Exercise aim: According to the blog post about Pai, what does Benny collect from the Swedish government?
··· Excerpt provided
Friday, February 6, 2009

Do nothing in Pai

This is Benny. Benny is Swedish and, I swear, has two lazy eyes. Benny is also drunk on indigenous rice wine at 7 a.m., married to a local hill tribe woman and has lived in Pai proper for the last six years.

Benny is emphatic about the loyalty and passion of his hill tribe people, and he points to an older woman across the street who gave him the rice wine – pale pink liquid in a resealable plastic bag – producing a gesture of gratitude.

"She's a sweetheart," he says. "Rock and fuckin' roll, that woman. Hardcore clan people."

He says he lived in the hills for several years before coming down into Pai, where he doesn't work, occasionally gathers glass bottles and aluminum cans for less than 1 baht a piece and collects a pension from the Swedish government.

What brought Benny to Thailand from Helen, Sweden, he tells me, is "pure fucking desperation" – a phrase he doesn't seem interested in expounding upon, but which I gathered had to do with drugs or the law. He strikes me as a rough and cantankerous person, but his love for the local culture – and particularly his tribe people, who I gather have taken him in – is apparent.

It is my last day in Pai, and I have woken up early to wander and take pictures of the town – a small hippy enclave several hours from the Burmese border, full of farang, local hipsters and quiet families. I end up talking to Benny in the street, his story proves fascinating, and he embodies the anti-Thai-ness of Pai.

"You've got to start your morning anyway," Benny tells me. "Might as well start it with me."

I ask him if he is concerned that too many people will find out about this pleasant little place and ruin its rustic charm. But he says he is not one of these farangs who try to hoard Pai and the surrounding area for themselves.

"Open the door bigger," he tells me. "Let all the farangs come with their families."
······
··· Data supplied
Ti -7.928 -1.061 12.355
Ti -10.877 -0.457 12.357
Ti -3.064 0.619 12.382
Ti -16.917 0.894 12.367
Ti -5.968 1.199 12.358
Ti -8.845 1.832 12.378
Ti -3.95 3.429 12.373
Ti -6.876 4.028 12.409
Ti -9.85 4.624 12.429
Ti -3.063 8.468 12.399
N -12.213 0.742 13.441
N -11.239 -2.085 13.475
N -14.27 -1.45 13.451
N -17.267 -0.817 13.483
N -9.244 0.137 13.499
N -1.372 1.17 13.511
N -15.217 1.362 13.468
N -4.318 1.765 13.544
N -18.217 1.982 13.525
N -10.191 2.95 13.549
N -13.181 3.541 13.498
N -2.338 4.009 13.509
N -16.209 4.147 13.459
N -5.279 4.599 13.528
N -19.244 4.774 13.46
N -8.24 5.174 13.538
N -11.223 5.748 13.517
N -6.283 -0.466 13.557
N -7.232 2.363 13.565
N -3.325 6.808 13.555
N -6.304 7.394 13.561
Ti -14.589 -3.134 14.642
Ti -17.566 -2.52 14.686
Ti -9.573 -1.545 14.701
Ti -12.574 -0.931 14.674
Ti -15.574 -0.321 14.668
Ti -18.57 0.302 14.701
Ti -7.611 0.679 14.74
Ti -10.571 1.275 14.691
Ti -13.543 1.862 14.656
Ti -2.643 2.298 14.722
Ti -16.535 2.492 14.677
Ti -19.527 3.116 14.706
Ti -11.567 4.093 14.725
Ti -14.569 4.701 14.672
Ti -3.643 5.133 14.716
Ti -6.616 5.712 14.724
Ti -9.576 6.296 14.732
Ti -4.633 7.931 14.746
Ti -4.642 0.086 14.765
Ti -5.609 2.892 14.753
Ti -8.572 3.5 14.766
N -12.907 -2.606 15.907
N -15.885 -2.004 15.921
N -10.922 -0.391 15.934
N -13.903 0.207 15.909
N -16.881 0.807 15.927
N -11.913 2.413 15.934
N -14.895 3.014 15.915
N -17.875 3.625 15.931
N -12.91 5.236 15.936
N -7.933 -0.989 15.978
N -2.973 0.623 15.991
N -5.949 1.225 16.003
N -8.927 1.82 15.976
N -0.978 2.823 15.954
N -3.965 3.43 15.982
N -6.943 4.042 15.998
N -9.926 4.643 15.981
N -1.971 5.638 15.957
N -4.958 6.25 15.986
N -7.936 6.85 16.002
N -2.966 8.452 15.959
Ti -14.213 -1.466 17.144
Ti -13.266 3.557 17.149
Ti -11.241 -2.057 17.171
Ti -17.206 -0.876 17.168
Ti -6.282 -0.45 17.239
Ti -9.281 0.164 17.214
Ti -12.261 0.759 17.183
Ti -1.292 1.14 17.227
Ti -15.222 1.345 17.189
Ti -18.197 1.922 17.198
Ti -7.271 2.356 17.241
Ti -10.272 2.963 17.19
Ti -2.313 3.941 17.208
Ti -16.231 4.163 17.155
Ti -5.304 4.565 17.236
Ti -19.194 4.759 17.193
Ti -11.268 5.781 17.223
Ti -3.27 6.755 17.213
Ti -6.266 7.378 17.246
Ti -4.268 1.754 17.269
Ti -8.296 5.193 17.258

A periodic cell (Al78CuN63Ru77Ti84), relaxed in r2SCAN with the first 68 atoms held:
303
Lattice="-2.9827 8.4365 0 -17.8964 -4.2182 0 0.049 0.2962 22.4024" pbc="T T T"
N -12.57 -0.913 18.349
N -15.535 -0.338 18.343
N -14.607 4.693 18.337
N -14.542 -3.151 18.364
N -17.485 -2.55 18.403
N -9.612 -1.518 18.416
N -18.515 0.248 18.357
N -7.617 0.705 18.439
N -10.617 1.309 18.4
N -13.598 1.882 18.378
N -16.556 2.457 18.387
N -19.497 3.048 18.406
N -8.658 3.514 18.415
N -11.647 4.104 18.364
N -3.623 5.074 18.389
N -6.622 5.694 18.447
N -4.571 7.875 18.431
N -4.587 0.071 18.464
N -2.596 2.283 18.455
N -5.631 2.909 18.454
N -9.627 6.313 18.472
Ti -12.896 -2.577 19.523
Ti -15.791 -1.997 19.533
Ti -11.995 2.434 19.497
Ti -0.883 2.808 19.515
Ti -14.958 3.036 19.514
Ti -12.997 5.222 19.54
Ti -4.922 6.165 19.546
Ti -7.98 -0.923 19.558
Ti -10.929 -0.317 19.562
Ti -13.887 0.222 19.587
Ti -2.849 0.608 19.623
Ti -16.855 0.752 19.596
Ti -5.904 1.201 19.615
Ti -8.972 1.828 19.593
Ti -3.946 3.429 19.582
Ti -17.883 3.623 19.553
Ti -7.011 4.033 19.61
Ti -10.038 4.619 19.611
Ti -1.94 5.539 19.564
Ti -7.95 6.827 19.589
Ti -2.895 8.449 19.572
Ru -15.34 4.634 21.64
Ru -18.453 4.808 21.649
Ru -12.335 0.42 21.672
Ru -9.36 0.365 21.673
Ru -15.378 0.53 21.69
Ru -18.414 0.641 21.697
Ru -0.652 0.641 21.748
Ru -12.19 4.625 21.726
Ru -3.452 4.836 21.716
Ru -6.486 0.363 21.788
Ru -9.165 4.659 21.817
Ru -6.302 4.822 21.774
Al -10.859 -1.746 21.929
Al -13.932 -1.593 21.899
Al -17.003 -1.483 21.92
Ru -3.638 0.549 21.852
Al -13.752 2.548 21.922
Al -10.732 2.527 21.921
Al -16.845 2.63 21.941
Al -7.798 2.546 21.99
Al -4.996 2.647 22.024
Al -2.088 2.718 21.974
Al -19.919 2.755 21.967
Al -10.791 6.669 22.092
Al -4.99 6.977 22.1
Al -7.888 6.814 22.215
Al -16.949 -3.951 1.524
Ru -15.447 -1.876 1.534
Ru -12.424 -1.933 1.527
Al -16.936 0.248 1.507
Al -13.908 0.19 1.492
Al -10.908 0.158 1.509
······
Output of the task: A pension.